A number of evaluation metrics are recorded during training. The best way to access this data is to use Weights & Biases, then pass your entity (username or team name) to the training script via --wandb-entity <name>.

Training metrics from Weights & Biases. Click to enlarge.

Inference

JavaScript API

Hey Buddy! is distributed as two JavaScript files that should be made available through any implementing web application:

hey-buddy.min.js (90 kB) which provides the HeyBuddy API, and
hey-buddy-worklet.js (1 kB) which implements the Audio Worklet interface which will be imported by the browser using the AudioWorklet API.

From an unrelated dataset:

on the mesh": -8.18}, "axial_b_MHz": {"HSE06": 0.42, "DD-PBE0": 0.42, "r²SCAN": 0.33, "PBEsol": 0.36, "PBEsol on the mesh": 0.37}, "principal_values_in_HSE06_MHz": [-9.9, -9.63, -8.5], "axis_of_b_in_HSE06": "-0.24 0.90 -0.36", "quadrupole_coupling_eQVzz/h_MHz": {"HSE06": -3.17, "DD-PBE0": -3.17, "r²SCAN": -3.0, "PBEsol": -2.97, "PBEsol on the mesh": -2.89}, "η_in_HSE06": 0.95}, {"nucleus": "²⁷Al", "count": 2, "place_Å": "-0.39 2.03 -2.41", "from_the_nearest_atom_with_the_most_spin_Å": 1.9, "neighbours": "4 N at 1.87 to 1.90 Å", "spin_on_each_atom": {"HSE06": 0.002, "DD-PBE0": 0.002, "r²SCAN": -0.001, "PBEsol": 0.003, "PBEsol on the mesh": 0.003}, "spin_in_its_sphere_in_HSE06": {"s": -0.003, "p": -0.005, "d": 0.004}, "isotropic_a_MHz": {"HSE06": -8.59, "DD-PBE0": -8.55, "r²SCAN": -9.04, "PBEsol": -7.75, "PBEsol on the mesh": -7.79}, "axial_b_MHz": {"HSE06": 0.44, "DD-PBE0": 0.44, "r²SCAN": 0.38, "PBEsol": 0.4, "PBEsol on the mesh": 0.4}, "principal_values_in_HSE06_MHz": [-9.15, -8.91, -7.7], "axis_of_b_in_HSE06": "-0.02 0.38 0.93", "quadrupole_coupling_eQVzz/h_MHz": {"HSE06": 5.09, "DD-PBE0": 5.09, "r²SCAN": 4.73, "PBEsol": 4.4, "PBEsol on the mesh": 4.36}, "η_in_HSE06": 0.09}, {"nucleus": "¹⁴N", "count": 2, "place_Å": "-1.94 -0.68 4.55", "from_the_nearest_atom_with_the_most_spin_Å": 2.88, "neighbours": "4 Al at 1.89 Å", "spin_on_each_atom": {"HSE06": 0.044, "DD-PBE0": 0.044, "r²SCAN": 0.051, "PBEsol": 0.062, "PBEsol on the mesh": 0.061}, "spin_in_its_sphere_in_HSE06": {"s": 0.002, "p": 0.033}, "isotropic_a_MHz": {"HSE06": 1.25, "DD-PBE0": 1.22, "r²SCAN": 1.57, "PBEsol": 0.86, "PBEsol on the mesh": 0.79}, "core's_part_of_a_in_HSE06_MHz": -0.8, "axial_b_MHz": {"HSE06": 0.87, "DD-PBE0": 0.88, "r²SCAN": 0.98, "PBEsol": 1.12, "PBEsol on the mesh": 1.11}, "principal_values_in_HSE06_MHz": [2.99, 0.39, 0.36], "axis_of_b_in_HSE06": "-0.52 -0.30 0.80", "quadrupole_coupling_eQVzz/h_MHz": {"HSE06": 0.18, "DD-PBE0": 0.18, "r²SCAN": 0.23, "PBEsol": 0.33, "PBEsol on the mesh": 0.3}, "η_in_HSE06": 0.51}], "agreement_between_methods": {"about": "Each is against HSE06. The overlap is 1 − Σ|s − s′|/Σ(|s| + |s′|) over all atoms, and is 1 where their spins are the same. The counts and the mean are over the shells above that have a principal value of 5 MHz or more in HSE06, and the mean is of the changes' sizes. DD-PBE0 has nearly HSE06's share of exact exchange in this host, so their agreement is little test.", "DD-PBE0": {"overlap_of_the_atoms'_spins": 1.0, "shells_with_the_same_sign_of_a": "6 of 6", "same_strongest_shell": true, "mean_change_in_the_largest_principal_value_percent": 1}, "r²SCAN": {"overlap_of_the_atoms'_spins": 0.97, "shells_with_the_same_sign_of_a": "6 of 6", "same_strongest_shell": true, "mean_change_in_the_largest_principal_value_percent": 5}, "PBEsol": {"overlap_of_the_atoms'_spins": 0.89, "shells_with_the_same_sign_of_a": "6 of 6", "same_strongest_shell": true, "mean_change_in_the_largest_principal_value_percent": 14}}, "host_crystal": {"space_group": "P6_3mc", "primitive_cell_Å": ["3.1071 0.0000 0.0000", "-1.5536 2.6908 0.0000", "0.0000 0.0000 4.9789"], "supercell_matrix": [[-4, 0, 0], [1, -2, 2], [2, 5, 0]], "nearest_image_Å": 12.4}, "run_times": ["a rough start in PBEsol or PBEsol+U, an HSE06 relaxation, and the couplings in HSE06 and then in the three other methods, and in PBEsol on a mesh, in VASP (160 atoms): 2,596 s on 16 vCPUs (Intel Xeon).", "a rough start in PBEsol or PBEsol+U and an HSE06 relaxation of the other state, in VASP (160 atoms): 882 s on 16 vCPUs (Intel Xeon)."]}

You need to make the ONNX runtime available prior to importing the HeyBuddy JS API. The easiest way to do this is to use a JS CDN, like so:

<!-- ONNX Runtime -->
<script src="https://cdn.jsdelivr.net/npm/onnxruntime-web@1.19.0/dist/ort.min.js"></script>
<!-- Hey Buddy API -->
<script src="/path/to/my/website/hey-buddy.min.js"></script>
<!-- Your Code -->
<script>...</script>

You will also need to host the onnx file created by heybuddy convert (see above.)

Your implementation code could look something like this:

const options = {
    record: true, // disable when not needed to save memory
    modelPath: ["/models/my-model.onnx", "/models/my-other-model.onnx"], // Also accepts single strings
    // workletUrl: /path/to/my/website/hey-buddy-worklet.js // Only needed if not at the same path as the library code
};

const heyBuddy = new HeyBuddy(options);

// do something with a recording
heyBuddy.onRecording(async (audio) => {
    // audio is a Float32Array of samples
});

// do something every frame
heyBuddy.onProcessed((result) => {
    /**
     * this is triggered every frame with:
     * {
     *    listening: bool,
     *    recording: bool,
     *    speech: {
     *        probability: 0.0 <= float <= 1.0,
     *        active: bool
     *    },
     *    wakeWords: {
     *       $modelNameWithoutExtension: {
     *           probability: 0.0 <= float <= 1.0,
     *           active: bool
     *       }
     *    }
     * }
     */
});

Python API

To use the torch model directly, you can do the following.

from heybuddy import WakeWord

audio = "/path/to/audio.wav" # OR flac OR mp3 OR numpy array/tensor (int16 or float32) OR list of the same
model = WakeWord.from_file("/path/to/model.pt")
model.to("cuda") # optional
predictions = model.predict(
    audio,
    threshold=0.5, # you can experiment with different thresholds
    return_scores=False, # when true, return the prediction scores instead of bools. default false.
)
first_audio_has_wakeword = predictions[0] # bool by default

A threaded API is also available for ease-of-use and to minimize performance impact.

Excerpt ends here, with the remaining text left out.